__Problem 1__:
Using the text about 2011, state where the writer went out for tea before watching the fireworks from the back deck.
__Problem 2__:
In one to three sentences, explain why, according to the text about 2011, everyone in Sydney decides to put on their own fireworks display.

__Document segment__:
2011 - A year in which I didn't go in the ocean

Adding another heading to the archives.

I was thinking about writing a list of things I've learnt from 2011. I've thought about this multiple times lately. I never bothered writing any of these things down. In fact, there's only one thing I remember from all those mental drafts: "To better brush your back teeth don't try and open your jaw as wide as possible. Open it less than the full range of motion and you will have better access to your wisdom teeth."
Let's all reflect on that for a moment.

We considered travelling to Sydney Harbour yesterday afternoon and setting up camp amongst the crowds to wait for the midnight fireworks. After saying it out loud the plan seemed pretty stupid, and instead we went out for tea in Hurstville and then came back home to watch the fireworks from our back deck. This was definitely the right decision. The deck actually faces the opposite direction to the city, but there were still plenty of fireworks to see being fired from the backyards all around us.
This, I pondered, was typically Sydney-ish. The city throws one of the biggest fireworks displays of New Year's Eve and everyone decides to put on their own fireworks display instead because, presumably, they can afford it and they can't be arsed dealing with crowds and CityRail.

__The data__:
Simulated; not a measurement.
{"material": "amorphous Mg₀.₇Hf₀.₃O₁.₃ on 4H-SiC", "family": "amorphous insulators on GaN and silicon carbide", "design": {"channel": "4H-SiC", "host": "Mg", "guest": "Hf", "share": 0.3, "nitrogen": 0}, "what": "one periodic stack of amorphous Mg₀.₇Hf₀.₃O₁.₃ and 4H-SiC(0001), with two interfaces", "formula": "Hf14Mg33C120H24O73Si120", "method": "Quenched from the melt with the learned potential PET-MAD, and partly relaxed in r²SCAN with the channel's inner planes held. The barriers use this stack's line-up, HSE06 edges for the channel, and dielectric-dependent PBE0 edges for the vibrating glass. The channel is two mirrored halves, whose backs are capped with hydrogen and face each other across a gap.", "check_against_measurements": {"summary": "Barriers for holes were compared with 18 photoemission values from three groups, mostly of simple oxides on GaN. A change of insulator within one group's values was 0.63 eV off, against 1.03 eV for predicting no change, but among the metal oxides alone it was hardly better than predicting no change. Barriers for electrons failed the same check (1.6 eV off, no better than no change), and oxynitrides, the interface's own dipole and the other properties are unchecked.", "properties": {"barrier for holes": {"bar": "missed, with an error in a change of 0.63 eV, where 0.5 was allowed and predicting no change gives 1.03", "least_change_taken_as_resolved": "0.65 eV"}}, "failed": {"barrier for electrons": "an error in a change of 1.63 eV, against a bar of 0.50 and 1.60 for predicting no change"}}, "known_limit": "Against 12 measured cases on GaN and SiC, ten of this method's conduction edges were within about 0.8 eV, as often high as low. MgO's was about 3 eV too low, and that of an oxide of Al and Ti 1.5 eV too high. So a change in the barrier for electrons between insulators was no better than predicting none.", "caveats": ["By our own rule, a cell is partly crystallised if its cations' strongest Bragg peak is over half a perfect crystal's. Glassy ones have 0.15 to 0.4 of it, and some lie between.", "The hybrid's gaps of these glasses can miss those of real films by about 2 eV either way. Silica's is 9.9 eV against a measured 8.9 (Afanas'ev and Stesmans, 2000), and MgO's barriers on GaN are 2.3 eV for holes and 0.1 for electrons, against a measured 1.2 and 2.8 (Supardan and colleagues, 2019)."], "why_null": "On GaN, this method put the conduction edge about 3 eV too low for MgO, and 1.5 eV too high for an oxide of Al and Ti, so it gives no barrier for electrons for insulators like those.", "quench_ps": 13.8, "partly_crystallised": false, "strongest_bragg_peak_of_the_cations": 0.22, "barriers_ev": {"electrons": null, "holes": 2.112}, "r2scan_gap_at_one_k_point_ev": 2.943, "largest_force_left_ev_angstrom": 0.087, "structure_from_learned_potential": {"lattice_angstrom": [[9.228, 5.328, 0.0], [-9.228, 5.328, 0.0], [0.0, 0.0, 45.752]], "sites_fractional": [["Si", 0.0028, 0.5035, 0.5984], ["Si", 0.1691, 0.8366, 0.599], ["Si", 0.0063, 0.0053, 0.5987], ["Si", 0.1722, 0.3386, 0.5981], ["Si", 0.3357, 0.6692, 0.5992], ["Si", 0.3375, 0.1707, 0.5985], ["Si", 0.5046, 0.5069, 0.5997], ["Si", 0.6731, 0.8365, 0.5977], ["Si", 0.5043, 0.0029, 0.5992], ["Si", 0.6717, 0.3403, 0.5995], ["Si", 0.8377, 0.6714, 0.5994], ["Si", 0.8356, 0.1682, 0.6001], ["C", 0.1692, 0.67, 0.5852], ["C", 0.3373, 0.0021, 0.5857], ["C", 0.1709, 0.1712, 0.5849], ["C", 0.3373, 0.5041, 0.585], ["C", 0.5041, 0.8365, 0.5858], ["C", 0.504, 0.3385, 0.5856], ["C", 0.6716, 0.67, 0.5851], ["C", 0.8383, 0.0047, 0.5854], ["C", 0.6701, 0.1703, 0.5861], ["C", 0.8372, 0.5048, 0.5854], ["C", 0.0032, 0.8369, 0.5853], ["C", 0.0017, 0.3349, 0.5858], ["Si", 0.1669, 0.6672, 0.5439], ["Si", 0.3341, 0.0001, 0.5441], ["Si", 0.1674, 0.1675, 0.5438], ["Si", 0.3341, 0.5006, 0.5439], ["Si", 0.5004, 0.8338, 0.544], ["Si", 0.5006, 0.3345, 0.5442], ["Si", 0.6674, 0.6669, 0.5439], ["Si", 0.8343, 0.0011, 0.5439], ["Si", 0.6672, 0.1672, 0.5443], ["Si", 0.8338, 0.5009, 0.544], ["Si", 0.0003, 0.8336, 0.544], ["Si", 0.9999, 0.3332, 0.5441], ["C", 0.1667, 0.5, 0.5303], ["C", 0.3333, 0.8333, 0.5303], ["C", 0.1667, 1.0, 0.5303], ["C", 0.3333, 0.3333, 0.5303], ["C", 0.5, 0.6667, 0.5303], ["C", 0.5, 0.1667, 0.5303], ["C", 0.6667, 0.5, 0.5303], ["C", 0.8333, 0.8333, 0.5303], ["C", 0.6667, 1.0, 0.5303], ["C", 0.8333, 0.3333, 0.5303], ["C", 0.0, 0.6667, 0.5303], ["C", 0.0, 0.1667, 0.5303], ["Si", 0.1667, 0.5, 0.4889], ["Si", 0.3333, 0.8333, 0.4889], ["Si", 0.1667, 1.0, 0.4889], ["Si", 0.3333, 0.3333, 0.4889], ["Si", 0.5, 0.6667, 0.4889], ["Si", 0.5, 0.1667, 0.4889], ["Si", 0.6667, 0.5, 0.4889], ["Si", 0.8333, 0.8333, 0.4889], ["Si", 0.6667, 1.0, 0.4889], ["Si", 0.8333, 0.3333, 0.4889], ["Si", 0.0, 0.6667, 0.4889], ["Si", 0.0, 0.1667, 0.4889], ["C", 0.1667, 0.6667, 0.4751], ["C", 0.3333, 0.0, 0.4751], ["C", 0.1667, 0.1667, 0.4751], ["C", 0.3333, 0.5, 0.4751], ["C", 0.5, 0.8333, 0.4751], ["C", 0.5, 0.3333, 0.4751], ["C", 0.6667, 0.6667, 0.4751], ["C", 0.8333, 0.0, 0.4751], ["C", 0.6667, 0.1667, 0.4751], ["C", 0.8333, 0.5, 0.4751], ["C", 0.0, 0.8333, 0.4751], ["C", 0.0, 0.3333, 0.4751], ["Si", 0.1667, 0.6667, 0.4339], ["Si", 0.3333, 0.0, 0.4339], ["Si", 0.1667, 0.1667, 0.4339], ["Si", 0.3333, 0.5, 0.4339], ["Si", 0.5, 0.8333, 0.4339], ["Si", 0.5, 0.3333, 0.4339], ["Si", 0.6667, 0.6667, 0.4339], ["Si", 0.8333, 0.0, 0.4339], ["Si", 0.6667, 0.1667, 0.4339], ["Si", 0.8333, 0.5, 0.4339], ["Si", 0.0, 0.8333, 0.4339], ["Si", 0.0, 0.3333, 0.4339], ["C", 1.0, 0.5, 0.4202], ["C", 0.1667, 0.8333, 0.4202], ["C", 0.0, 0.0, 0.4202], ["C", 0.1667, 0.3333, 0.4202], ["C", 0.3333, 0.6667, 0.4202], ["C", 0.3333, 0.1667, 0.4202], ["C", 0.5, 0.5, 0.4202], ["C", 0.6667, 0.8333, 0.4202], ["C", 0.5, 1.0, 0.4202], ["C", 0.6667, 0.3333, 0.4202], ["C", 0.8333, 0.6667, 0.4202], ["C", 0.8333, 0.1667, 0.4202], ["Si", 1.0, 0.5, 0.3788], ["Si", 0.1667, 0.8333, 0.3788], ["Si", 0.0, 0.0, 0.3788], ["Si", 0.1667, 0.3333, 0.3788], ["Si", 0.3333, 0.6667, 0.3788], ["Si", 0.3333, 0.1667, 0.3788], ["Si", 0.5, 0.5, 0.3788], ["Si", 0.6667, 0.8333, 0.3788], ["Si", 0.5, 1.0, 0.3788], ["Si", 0.6667, 0.3333, 0.3788], ["Si", 0.8333, 0.6667, 0.3788], ["Si", 0.8333, 0.1667, 0.3788], ["C", 0.1667, 0.6667, 0.3651], ["C", 0.3333, 0.0, 0.3651], ["C", 0.1667, 0.1667, 0.3651], ["C", 0.3333, 0.5, 0.3651], ["C", 0.5, 0.8333, 0.3651], ["C", 0.5, 0.3333, 0.3651], ["C", 0.6667, 0.6667, 0.3651], ["C", 0.8333, 0.0, 0.3651], ["C", 0.6667, 0.1667, 0.3651], ["C", 0.8333, 0.5, 0.3651], ["C", 0.0, 0.8333, 0.3651], ["C", 0.0, 0.3333, 0.3651], ["H", 0.1667, 0.6667, 0.3417], ["H", 0.3333, 0.0, 0.3417], 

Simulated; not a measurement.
{"formula": "LiGaSnO4", "space_group": "Imma", "property": "relaxed structure and formation energy", "method": {"name": "r²SCAN", "program": "dft", "known_error": "On oxides and halides in our tests, it missed measured formation enthalpies by 0.07 eV per atom and volumes by 1% on average. Its competing phases and elements may have used any of our builds. Put on one zero, their energies agreed within 0.13 meV per atom in nine of ten, but about one magnetic run in fifty ended in another state."}, "notes": ["A learned potential took the relaxation's first steps, and DFT finished it. No distortion of lower symmetry was looked for, except any that an order of spins or orbitals brings, so the crystal may be unstable against one.", "The values with spin–orbit coupling rest on a further run, with no atom moved. All the others leave it out.", "The hull is built from a list of measured and predicted phases of these elements, in the same method. Most of those were relaxed by a learned potential and then loosely by DFT, which in a few left the potential's cell as it was.", "A label such as O1 counts that element's sites, in the structure's order.", "The formation energy is relative to bcc Li, α-Ga, grey Sn and O₂ molecules.", "Our list of phases has no other structure of this formula, so none was compared.", "The gap in r²SCAN is typically 20 to 30% too narrow, by our tests."], "structure": {"cell": {"a": 6.212, "b": 5.904, "c": 8.538}, "sites": [["Li", "4e", 0, 0.25, 0.6218], ["Ga", "4a", 0, 0, 0], ["Sn", "4c", 0.25, 0.25, 0.25], ["O", "8h", 0, 0.0159, 0.2381], ["O", "8i", 0.2177, 0.25, 0.01]], "relaxed_in": "r²SCAN", "before_relaxation": {"source": "a guess, made by putting other elements into a known structure and scaling its cell", "space_group": "Imma", "cell": {"a": 6.124, "b": 6.208, "c": 8.763}, "sites": [["Li", "4e", 0, 0.25, 0.6123], ["Ga", "4a", 0, 0, 0], ["Sn", "4c", 0.25, 0.25, 0.25], ["O", "8h", 0, 0.028, 0.2455], ["O", "8i", 0.2348, 0.25, 0.0191]]}}, "values": {"formation_energy_eV_per_atom": -2.025, "energy_above_hull_meV_per_atom": 43, "cohesive_energy_eV_per_atom": 4.74, "band_gap_eV": 3.49, "gap_is_direct": true, "least_direct_gap_eV": 3.49, "density_g_per_cm3": 5.5, "volume_Å3_per_atom": 11.18, "magnetic_order": "none", "formation_energy_with_spin_orbit_eV_per_atom": -2.021, "band_gap_with_spin_orbit_eV": 3.49, "least_direct_gap_with_spin_orbit_eV": 3.49, "dimensions_of_bonding": 3, "is_polar": false, "nearest_neighbours_Å": {"Li–O": 1.97, "Ga–O": 2.0, "Sn–O": 2.06}, "neighbours": {"Li": "4 O (2 at 1.97 and 2 at 2.08 Å) [LiO₄ tetrahedron, angles 105 to 115°]", "Ga": "6 O (4 at 2.00 and 2 at 2.04 Å) [GaO₆ octahedron, angles 85 to 95°]", "Sn": "6 O (2 at 2.06 and 4 at 2.08 Å) [SnO₆ octahedron, angles 83 to 97°]", "O1": "1 Li at 1.97 Å, 1 Ga at 2.04 Å and 2 Sn at 2.08 Å", "O2": "2 Ga at 2.00 Å, 1 Sn at 2.06 Å and 1 Li at 2.08 Å"}, "shortest_distances_of_other_pairs_Å": {"Ga–Ga": 2.95, "Ga–Sn": 3.02, "Sn–Sn": 3.11, "Li–Sn": 3.51, "Li–Ga": 3.55, "Li–Li": 3.61}, "lowest_mixture_of_other_formulas": [{"formula": "LiGaO2", "space_group": "Pna2_1", "share_of_atoms": 0.571, "formation_energy_eV_per_atom": -2.217, "structure_is_from": "the Materials Project"}, {"formula": "SnO2", "space_group": "P4_2/mnm", "share_of_atoms": 0.429, "formation_energy_eV_per_atom": -1.869, "structure_is_from": "the Materials Project"}], "energy_above_that_mixture_meV_per_atom": 43}, "notes_on_the_results": {"notes": ["Through its 4 O, Li shares corners with 6 Ga and 6 Sn. Through its 6 O, Ga shares edges with 2 Ga and 4 Sn, and corners with 6 Li. Through its 6 O, Sn shares edges with 4 Ga and 2 Sn, and corners with 6 Li.", "No moments survive from a start with parallel spins.", "The band gap is direct, at Γ."]}, "run_times": {"relaxation_and_ground_state": ["The learned potential PET-MAD, first guess at the structure, which DFT may not use (14 atoms): 19 s on 4 vCPUs (AMD EPYC).", "r²SCAN single point, 3 runs (14 atoms): from 6 s (48 k-points) to 19 s (288 k-points) on 4 vCPUs (Intel Xeon), summing to 36 s.", "r²SCAN relaxation (14 atoms, 4×4×4 k-mesh, 6 steps): 13 s on 4 vCPUs (Intel Xeon).", "r²SCAN single point with band energies, 2 runs (14 atoms, 4×4×4 k-mesh): 6 s (bands at 4 k-points) and 13 s (bands at 92 k-points) on 4 vCPUs (Intel Xeon).", "r²SCAN+SOC single point with band energies (14 atoms, 48 k-points, bands at 10 k-points): 9 s on 16 vCPUs (Intel Xeon).", "Together these used 8.2 vCPU-minutes."]}}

__Exercise response 1__:
Hurstville.

__Exercise response 2__:
The writer presumes that people do this because they can afford it and can't be arsed dealing with crowds and CityRail.